Resisting the Siren's song.
I am recommending a deeply serious rethink and reallocation of any Influencer Marketing funds for the following five reasons:
1. Micro-celebrities can at best have a nano-impact.
Uggs has a hard time measuring the value of Tom Brady in terms of delivering sales.
Tom freaking Brady!
Consider the impact of a micro-celebrity. They have 20,000 followers on Facebook. Organic reach on Facebook is now less than 1%. That's 200 people listening. The likelihood that all 200 will run immediately and buy your shampoo, reserve your hotel in the Maldives, or open an account on Salesforce is negligible. Let's say the conversion rate is the same as your website—it would be 1%. That's 2 people.
Was the total cost of people, process, payment of your influencer marketing program worth it? Could you have gotten your two conversions much cheaper by negligible increase in anything else you are doing? Maybe send 20 more emails at the incremental cost of zero to get two conversions?

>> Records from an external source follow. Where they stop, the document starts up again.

| Compound | Symmetry | Theory | Remark | Result |
|---|---|---|---|---|
| InAlK<sub>2</sub>O<sub>4</sub> | P2/m | r²SCAN | without LO-TO splitting | highest optical phonon frequency at Γ 568 1/cm |
| Cu<sub>5</sub>Co<sub>4</sub> | I4/mmm | r²SCAN | doubtful: the cell isn't fully relaxed; without LO-TO splitting | highest optical phonon frequency at Γ 261 1/cm |
| PbCrS<sub>2</sub> | R-3m | GGA-PBEsol | - | formation enthalpy -0.57 eV per atom |
| NiPd | Pm-3m | LDA | doubtful | atomic volume 12.2 Å3/atom |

Simulation summary

Q: What does PBEsol give for AlB2N2P (P3m1)?
A: The isotropic shear modulus μ (Hill approximation) is 105.0 GPa, the Young's modulus (Voigt–Reuss–Hill average) is 268.2 GPa, the c11 is 330.1 GPa, the c12 is 142.1 GPa, the c13 is 89.49 GPa and the c33 is 525.0 GPa.

As measured, Ba (Im-3m) has a shear modulus of 5 GPa, a Young's modulus of 12.8 GPa (bcc), a C11 of 12.6 GPa (single crystal), a C12 of 8 GPa (single crystal), a C44 of 9.5 GPa (300 K, inelastic neutron scattering) and a Poisson's ratio of 0.28 (A2, 298 K).
Task: estimate the PET-OMAD-S (machine-learned potential) result for Ba (Im-3m).
Answer: isotropic shear modulus μ (Hill approximation) 5.03 GPa, Young's modulus (Voigt–Reuss–Hill average) 11.92 GPa, c11 12.25 GPa, c12 3.33 GPa, c44 5.45 GPa and isotropic Poisson ratio (VRH) 0.185

Task: estimate the PBEsol result for AlB₂N₃ (I-4m2) ((001) in-plane biaxial strain of -1.6%).
Answer: isotropic shear modulus μ (Hill approximation) 223.6 GPa, Young's modulus (Voigt–Reuss–Hill average) 546.9 GPa, c11 738.5 GPa, c12 45.72 GPa and c13 182.6 GPa

Q: What does PET-MAD-S 1.6 (machine-learned potential) give for Ta₂MoN₃ (P-6m2)?
A: The isotropic shear modulus μ (Hill approximation) is 166.1 GPa, the Young's modulus (Voigt–Reuss–Hill average) is 413.4 GPa, the c11 is 518.4 GPa, the c12 is 166.7 GPa, the c13 is 110.9 GPa and the c33 is 610.5 GPa.

Task: estimate the PET-OMat-S (machine-learned potential) result for TiMo₃ (Cmmm).
Answer: isotropic shear modulus μ (Hill approximation) 73.05 GPa, Young's modulus (Voigt–Reuss–Hill average) 195.8 GPa, isotropic Poisson ratio (VRH) 0.341, speed of sound (longitudinal, polycrystalline) 5.866 km s⁻¹, v_t (polycrystal) 2.884 km s⁻¹ and Debye temperature derived from elastic moduli 383.7 K

Task: estimate the PET-OMat-S (machine-learned potential) result for CoCuAl2 (Fm-3m).
Answer: isotropic shear modulus μ (Hill approximation) 61.29 GPa, Young's modulus (Voigt–Reuss–Hill average) 161.2 GPa, c11 180.0 GPa, c12 127.4 GPa, c44 106.8 GPa and isotropic Poisson ratio (VRH) 0.315

Task: estimate the MACE-MPA-0 (machine-learned potential) result for HfZrN2 (P4/mmm).
Answer: isotropic shear modulus μ (Hill approximation) 124.4 GPa, Young's modulus (Voigt–Reuss–Hill average) 322.9 GPa, c11 418.9 GPa, c12 224.9 GPa, c13 151.0 GPa and c33 507.8 GPa

Task: estimate the PBEsol result for ordered In₀.₂₅Al₀.₇₅As (R3m).
Answer: isotropic shear modulus μ (Hill approximation) 35.42 GPa, Young's modulus (Voigt–Reuss–Hill average) 90.44 GPa, c11 121.2 GPa, c12 43.68 GPa and c13 36.61 GPa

LDA run on RuCoNi2Si8 in P2/m, biaxially strained by -1% in the (001) plane finished: average volume per atom = 12.9 A^3/atom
otherwise hydrogen-terminated Si(111) surface, band of the Si-Si stretch of SiH3 bonded to Si (mixed with the motion of the slab's own bonds; one mode per cell) at the reacting site after the step SiH4(g) → SiH3* + H* (at two neighbouring top atoms (bare Si and bare Si)), computational cell 1.2 nm² in area
functional: GGA-PBEsol
remark: the product may have lower forms
harmonic vibrational frequency: 447 cm⁻¹

α-cristobalite SiO2(101) with 4.9 single silanols per nm², band of the antisymmetric Si-O stretch of O bonded to two Si (one mode per cell) at the reacting site after the step O-H* + Si(nPr)Cl3 → O-Si(nPr)Cl2* + HCl, 1.6 nm² cell
functional: GGA-PBEsol
remark: such values missed their lab check in r2SCAN+rVV10; the product may have lower forms
harmonic vibrational frequency: 1086 cm⁻¹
Compound, Symmetry, System, Theory, Average volume per atom [Å^3/atom], measured
Ga5As4P, Imm2, -, MS-B86bl, 22.7, -
BeTe4Zn3, "P-43m, No. 215", +0.75% isotropic strain within the (111) plane, r2SCAN, 27.3, -
Sc2CS, R-3m, -, PBEsol, 14.8, -
Cd2HgMgTe4, "P-42m, No. 111", at a pressure of 4 GPa, HSE06, 32.1, -
CrMnTa, "Imma, No. 74", -, PET-OMat-S (machine-learned potential), 13.5, -
Mo2Se5Te3Ti2, "P3m1, No. 156", -, r2SCAN+rVV10, 23.4, -
IO6RhSr, "P312, No. 149", -, r2SCAN+rVV10, 13.9, -
InGa4P5, R3m, -, HSE06, 21.4, -
Cs2InP, "Amm2, No. 38", -, HSE06, 42.4, -
Hf2Se4Te2Ti, "C2/m, No. 12", -, vdW-DF3-opt2, 25.6, -
Hf2SSe5Sn, "P3m1, No. 156", -, r2SCAN+D3(BJ), 25.1, -
CdHgMg2Te4, "Pm, No. 6", -, SevenNet-0 (machine-learned potential), 36.7, -
Mg2BeZnSe4, I-42m, -, HSE06, 23.0, -
PbZn3Se2Te2, Amm2, -, LDA, 26.5, -
C2Ta3, "P4/mbm, No. 127", -, AM05, 11.8, -
AgSb2, "P-3m1, No. 164", -, r2SCAN, 25.7, -
Bi5Se12Ti2, "C2/m, No. 12", -, LDA, 26.1, -
Co4Rh, "I4/m, No. 87", -, PBEsol, 11.2, -
D022 Pd3Ta, -, +1.5% isotropic strain within the (001) plane, EAM (force field), 15.8, unstrained Pd3Ta (I4/mmm): volume 15.01 Å³/atom (diffraction)
KBaP, F-43m, -, r2SCAN+D3(BJ), 36.4, -
CdHgTe3Zn, "P3m1, No. 156", -, PBEsol, 32.3, -
ordered Si0.5Ge0.5, "P-4m2, No. 115", uniaxial [100] strain of +1%, GFN1-xTB (tight binding), 23.2, -
AgAu4Sn3, "Pmm2, No. 25", uniaxial [001] strain of +1%, HSE06, 22.3, -
B19 AuTi, -, +1.5% isotropic strain within the (001) plane, EAM (force field), 18.1, unstrained AuTi (Pm-3m): volume 17.23 Å³/atom (diffraction)
Ag2AsGaO4, "P-3m1, No. 164", -, MS-B86bl, 13.4, -
hcp In, P63/mmc, -, HSE06, 26.3, In (I4/mmm): volume 25.49 Å³/atom (diffraction)
Li2GeN2, I4/mmm, -, AM05, 15.1, -
Au2BaGa2, "I4/mmm, No. 139", uniaxial [001] strain of +1.5%, HSE12, 23.6, -
Ag2Mg2P4Sr3, "P-3m1, No. 164", -1% isotropic strain within the (10-10) plane, HSE06, 23.0, -
CdF2, "P42/mnm, No. 136", -, PBEsol, 15.2, CdF2 (Fm-3m): volume 13.03 Å³/atom (diffraction)
C2Cr2Sr, "I4/mmm, No. 139", -1% isotropic strain within the (001) plane, PET-OMat-S (machine-learned potential), 14.1, -
As3Ga2In2P, "C2, No. 5", -, PBEsol, 24.5, -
[rSCAN] LaTlSeTe (R3m, No. 160), (112̄0) surface plane, 11.2 Å film: VBM depth below vacuum = 4.5 eV
[PBEsol] MnCoNi2 (I4/mmm), (100) surface, 3.5 Å film: average nearest-neighbor distance ⟨dNN⟩ = 2.376 Å, film thickness measured between the outermost atomic centers = 2.419 Å, minimum distance between any two atoms = 2.350 Å
[PBEsol] CaUO₄ (R3̄m, No. 166): average volume per atom = 13 Å3/atom
[r2SCAN+D3(BJ)] Hf₂SnSe₆ (C2/m, No. 12), two-dimensional crystal, 1 layer: VBM depth below vacuum = 6.1 eV
[r²SCAN] Sn₂GeSi₁₁ (P1, No. 1): unit-cell edge length a = 3.937 Å, b-axis lattice constant = 8.871 Å, lattice constant c = 9.727 Å
[PBEsol] HfRh6Si4 (P-6m2), neutral Si vacancy (9-fold site), 33-atom cell, from the pure elements: formation energy = 4.1 eV
[r²SCAN] La₂MoO₆ (P2₁/c, No. 14), Nb-on-Mo substitution, 1 in 4: unit-cell edge length a = 5.599 Å, b-axis lattice constant = 6.280 Å, lattice constant c = 9.142 Å, doped-site bond distance d_avg, averaged over the 6 nearest neighbours = 1.978 Å, ΔV_atom/V_atom = 1.052 %
[PBEsol] V₆Hg₂N (P4/mmm, No. 123): computed bandgap = 0.0 eV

DFT (r2SCAN) predicts that the (010) surface plane of Y2Ti3Si4 (yttrium titanium silicide) [P2_1/c] (top layer YTi, then Si) has a surface energy σ of 1.96 J/m^2.
DFT (r2SCAN) gives the (10-10) surface plane of BiFeIrO6 (bismuth iron iridium oxide) [P-31c] (top layer BiO2 (out of BiIrO4), then IrO2 (out of BiIrO4) and 2 O) a surface energy σ of 0.85 J/m^2.
DFT (r2SCAN) gives the hexagonal close-packed Os(10-11) surface (top layer Os, then Os) a surface energy σ of 3.74 J/m^2.
DFT (r2SCAN) predicts that the (113) surface plane of Y2IrIn8 intermetallic [P4/mmm] (top layer 2 In, then YIn) has a surface energy σ of 0.83 J/m^2.
DFT (r2SCAN) predicts that the (101) surface plane of SrAu3Al2 intermetallic [Pnma] (top layer 2 Au, then Sr and 2 Al) has a surface energy σ of 0.99 J/m^2.
DFT (r2SCAN) gives the (010) surface plane of LaPdSn2 intermetallic [Cmcm] (top layer Sn, then La) a surface energy σ of 1.17 J/m^2.
DFT (r2SCAN) gives the ilmenite-type CuVO3(10-11) surface [R-3] (top layer O, then Cu) a surface energy σ of 0.79 J/m^2.
DFT (r2SCAN) predicts that the (107) surface of La3Ni4Ge4 [Immm] (ending in Ni over Ni and 2 Ge) has a surface energy σ of 1.07 J/m^2.
r2SCAN+rVV10 gives the (001) surface plane of CsBi2Br7 (cesium bismuth bromide) [P-1] (top layer Br, then Br and Bi) a surface energy σ of 0.27 J/m^2.
DFT (r2SCAN) gives the tetragonal PbTeO3(100) surface (top layer O, then O and Pb2Te2) a surface energy σ of 0.23 J/m^2.
DFT (r2SCAN) gives the (0001) surface plane of SrAuAl4Ge2 (strontium gold aluminum germanide) [R-3m] (top layer a half-occupied layer of Sr, then Ge) a surface energy σ of 1.02 J/m^2.
r2SCAN+U gives the (010) surface plane of VO (vanadium oxide) [Pmmn] (top layer VO, then VO) a surface energy σ of 1.36 J/m^2.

Ok, maybe your micro-celebrity has 4 million Subscribers on YouTube. Do the math:
(real reach x influenced to action x revenue) - (people cost + process cost + marketing cost + cost of goods sold) = profit.
Compare it to all other marketing. Is Influencer Marketing still worth it?
Scale is a desirable thing, unless you are a tiny company or want to stay one.
2. Everything else you are spending money on can be more easily and precisely measured.
Every article or industry keynote on this topic starts with this call to arms: Don't measure the impact of influencer marketing. It is there, but you just measure it using "normal means."
I am willing to concede that not everything that can be measured matters, and not everything that matters can be measured.
But if the brand or performance outcomes from Influencer Marketing are almost impossible to measure (other than lame metrics like Influencer Followers, and the related Potential Reach), why spend money on it?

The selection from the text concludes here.